*REQUIRED WORK:*
**1.** List every header field that stands before "Log:" in the commit notice, giving each label with its value, in order of appearance.
**2.** Using the commit notice, answer the following briefly:
(a) Which identifier comes right after "Log:"?
(b) Which call does the new implementation use instead of shutdownNow?
(c) Can FST creation tasks that are currently executed be cancelled?

Author: rwesten
Date: Mon Aug 26 10:31:13 2013
New Revision: 1517487
URL: http://svn.apache.org/r1517487
Log:
STANBOL-1128: fixed a bug where deactivating the engine while FST structures
where currently build where closing low level Solr streams. The Issues was
actually the ExecutorService#shutdownNow() where interupting worker threads and
FileChannels (as used by Solr) do get closed if either the producing or
receiving thread get interupted (for security reasons). The new implemetnation
does not use shutdownNow, but only uses shutdown(). The FstCreationTask now
knows if creation tasks where cancelled and does not start (of if already
started does ignore the result). Currently executed FST creation tasks can not
be cancelled and will run until completed.

*SUPPLIED ENTRIES:*

Computed values

HfS$_3$ (No. 11), -1.5% axial strain in the [100] direction by r²SCAN+D3(BJ) => volume 20.0 Å³ per atom
KRb5Cu2Br4 (#12) by DFT-PBEsol => volume 39.7 Å³ per atom
Ni6Se (R-3m) by DFT (r2SCAN) => volume 11.1 Å³ per atom
Ni3Cu3Ga2 (Pmmm), +1.5% biaxial strain in the (010) plane by DFT-PBEsol => volume 11.5 Å³ per atom
Li2AlGaSe4 (I-4) by PET-OMAD-S (machine-learned potential) => volume 22.9 Å³ per atom
wurtz-stannite MgCu$_2$SiSe$_4$, +1% axial strain in the [010] direction by CHGNet 0.3.0 (machine-learned potential) => volume 22.6 Å³ per atom [lab value: unstrained MgCu2SiSe4 (Pmn21): volume = 21.98 Å³/atom (293 K, diffraction)]
PbH$_3$Br (No. 36) by HSE06+D3 => volume 20.3 Å³ per atom
Mn4NO (I41md) by DFT (r2SCAN) (remark: not the ground state; doubtful: it relaxed to a cell whose proportions differ from the given one's by over 8%) => volume 12.7 Å³ per atom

*ANSWERS BY ITEM NUMBER:*
**1.**
- Author: rwesten
- Date: Mon Aug 26 10:31:13 2013
- New Revision: 1517487
- URL: http://svn.apache.org/r1517487

**2.**
(a) STANBOL-1128
(b) shutdown()
(c) No, they will run until completed.